Problem details ▸ Using the article on Cohere Tiny Aya, explain in one or two sentences why offline translation and local language applications are viable even on everyday devices.

Supplied text ▸

Key Takeaways
- Cohere Tiny Aya packs 3.35 billion parameters and supports 70+ languages including Hindi, Tamil, Bengali, and Marathi
- Five variants Base, Global, Earth, Fire, Water each optimized for a specific regional or deployment context
- Runs entirely offline on standard laptops and phones; no internet or cloud subscription required
- Outperforms Gemma 3-4B and Qwen 3-4B on low-resource language benchmarks (GlobalMGSM)
Most AI models demand English fluency, stable broadband, and a cloud server to function. Cohere’s Tiny Aya removes all three requirements at once. Launched February 17, 2026, at the India AI Summit, this open-weight model runs 70+ languages fully offline on a standard laptop, no internet required. What the specs, benchmark results, and real deployment data actually show is more consequential than the announcement itself.
What Is Cohere Tiny Aya?
Cohere Labs Cohere’s dedicated research division released Tiny Aya on February 17, 2026, as a family of open-weight small language models. The base model contains 3.35 billion parameters and handles more than 70 languages, with particular strength in underserved regional languages across Africa, South Asia, Asia-Pacific, West Asia, and Europe. The term “open-weight” means the model’s underlying code and weights are publicly available for anyone to use and modify.
Tiny Aya was built specifically to run on consumer hardware without an internet connection. Cohere engineered the underlying software to require less computing power than most comparable models, making offline translation and local language applications viable even on everyday devices. A technical report detailing the full training methodology is forthcoming from Cohere.

Information given ▸
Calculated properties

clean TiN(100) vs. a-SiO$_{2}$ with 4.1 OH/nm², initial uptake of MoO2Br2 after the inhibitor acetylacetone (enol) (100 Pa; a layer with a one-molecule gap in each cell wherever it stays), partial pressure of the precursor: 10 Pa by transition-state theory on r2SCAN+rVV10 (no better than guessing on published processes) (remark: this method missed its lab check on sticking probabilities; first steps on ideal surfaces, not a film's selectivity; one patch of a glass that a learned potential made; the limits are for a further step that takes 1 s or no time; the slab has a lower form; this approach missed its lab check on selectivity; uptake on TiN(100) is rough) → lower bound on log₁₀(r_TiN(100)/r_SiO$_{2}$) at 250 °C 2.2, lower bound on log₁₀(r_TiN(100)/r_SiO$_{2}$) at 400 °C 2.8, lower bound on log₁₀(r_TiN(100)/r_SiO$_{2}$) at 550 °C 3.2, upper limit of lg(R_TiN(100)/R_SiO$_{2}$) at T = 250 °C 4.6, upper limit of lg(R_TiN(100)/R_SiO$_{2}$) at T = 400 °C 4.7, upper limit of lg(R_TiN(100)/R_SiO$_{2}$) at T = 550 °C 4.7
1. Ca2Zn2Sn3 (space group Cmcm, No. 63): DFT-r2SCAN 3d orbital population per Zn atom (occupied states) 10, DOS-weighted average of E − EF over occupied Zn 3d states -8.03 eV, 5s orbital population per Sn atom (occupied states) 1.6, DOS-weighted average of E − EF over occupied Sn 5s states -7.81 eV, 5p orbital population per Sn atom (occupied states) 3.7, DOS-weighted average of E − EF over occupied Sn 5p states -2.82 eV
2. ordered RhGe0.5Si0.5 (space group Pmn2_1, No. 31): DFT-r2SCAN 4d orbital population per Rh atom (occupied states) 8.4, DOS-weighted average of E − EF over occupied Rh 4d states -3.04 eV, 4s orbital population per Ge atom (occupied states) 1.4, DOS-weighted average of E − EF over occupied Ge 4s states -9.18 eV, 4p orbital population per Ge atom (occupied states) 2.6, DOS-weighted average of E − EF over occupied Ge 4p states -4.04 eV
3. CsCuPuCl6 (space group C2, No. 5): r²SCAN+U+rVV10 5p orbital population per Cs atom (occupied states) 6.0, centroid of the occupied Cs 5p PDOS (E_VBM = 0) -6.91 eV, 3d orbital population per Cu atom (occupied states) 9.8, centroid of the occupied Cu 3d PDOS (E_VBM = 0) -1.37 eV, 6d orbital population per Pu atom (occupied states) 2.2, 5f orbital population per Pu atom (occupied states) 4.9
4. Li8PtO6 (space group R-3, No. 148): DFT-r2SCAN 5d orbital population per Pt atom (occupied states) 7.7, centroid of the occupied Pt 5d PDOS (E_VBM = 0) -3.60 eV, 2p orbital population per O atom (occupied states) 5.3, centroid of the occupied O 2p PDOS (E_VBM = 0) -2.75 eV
...
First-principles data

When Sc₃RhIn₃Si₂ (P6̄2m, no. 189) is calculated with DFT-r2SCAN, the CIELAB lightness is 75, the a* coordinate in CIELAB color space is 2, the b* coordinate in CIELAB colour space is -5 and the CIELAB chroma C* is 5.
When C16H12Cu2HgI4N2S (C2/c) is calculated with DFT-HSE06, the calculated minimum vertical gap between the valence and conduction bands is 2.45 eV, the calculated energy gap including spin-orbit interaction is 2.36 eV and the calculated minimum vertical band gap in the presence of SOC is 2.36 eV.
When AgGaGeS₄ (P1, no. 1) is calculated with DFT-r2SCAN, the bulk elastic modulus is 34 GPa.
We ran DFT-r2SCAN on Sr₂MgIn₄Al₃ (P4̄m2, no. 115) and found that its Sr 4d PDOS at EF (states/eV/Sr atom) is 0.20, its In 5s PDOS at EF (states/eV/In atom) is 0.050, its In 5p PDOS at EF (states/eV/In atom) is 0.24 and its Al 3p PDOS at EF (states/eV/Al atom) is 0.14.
==
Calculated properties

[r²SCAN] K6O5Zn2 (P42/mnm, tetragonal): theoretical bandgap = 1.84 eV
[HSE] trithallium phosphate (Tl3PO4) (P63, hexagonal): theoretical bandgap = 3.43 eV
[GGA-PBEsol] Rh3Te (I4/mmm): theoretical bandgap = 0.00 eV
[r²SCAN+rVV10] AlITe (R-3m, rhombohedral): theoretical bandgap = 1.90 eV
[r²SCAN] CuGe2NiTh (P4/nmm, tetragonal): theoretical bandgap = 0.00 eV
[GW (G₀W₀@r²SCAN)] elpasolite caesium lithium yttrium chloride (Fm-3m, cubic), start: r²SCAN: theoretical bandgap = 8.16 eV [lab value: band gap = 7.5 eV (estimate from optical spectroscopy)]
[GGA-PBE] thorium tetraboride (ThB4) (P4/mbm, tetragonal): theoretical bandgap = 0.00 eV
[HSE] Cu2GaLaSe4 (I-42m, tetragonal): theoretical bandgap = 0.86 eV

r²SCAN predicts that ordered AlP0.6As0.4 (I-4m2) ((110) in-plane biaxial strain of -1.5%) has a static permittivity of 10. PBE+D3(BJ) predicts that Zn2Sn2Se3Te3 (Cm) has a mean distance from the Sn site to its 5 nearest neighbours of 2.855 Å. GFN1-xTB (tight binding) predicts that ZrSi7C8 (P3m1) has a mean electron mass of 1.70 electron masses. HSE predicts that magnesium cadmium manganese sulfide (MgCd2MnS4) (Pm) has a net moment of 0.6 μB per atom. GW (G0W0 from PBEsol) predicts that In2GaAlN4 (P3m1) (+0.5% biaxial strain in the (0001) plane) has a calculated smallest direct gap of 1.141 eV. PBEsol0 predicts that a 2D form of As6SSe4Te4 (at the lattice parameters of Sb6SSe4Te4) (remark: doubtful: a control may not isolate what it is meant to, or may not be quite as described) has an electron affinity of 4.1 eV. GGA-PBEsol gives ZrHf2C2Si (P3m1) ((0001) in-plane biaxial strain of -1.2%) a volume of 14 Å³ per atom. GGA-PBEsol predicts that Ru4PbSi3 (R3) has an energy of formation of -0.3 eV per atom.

Task response ▸ Cohere engineered the underlying software to require less computing power than most comparable models. This makes offline translation and local language applications viable even on everyday devices.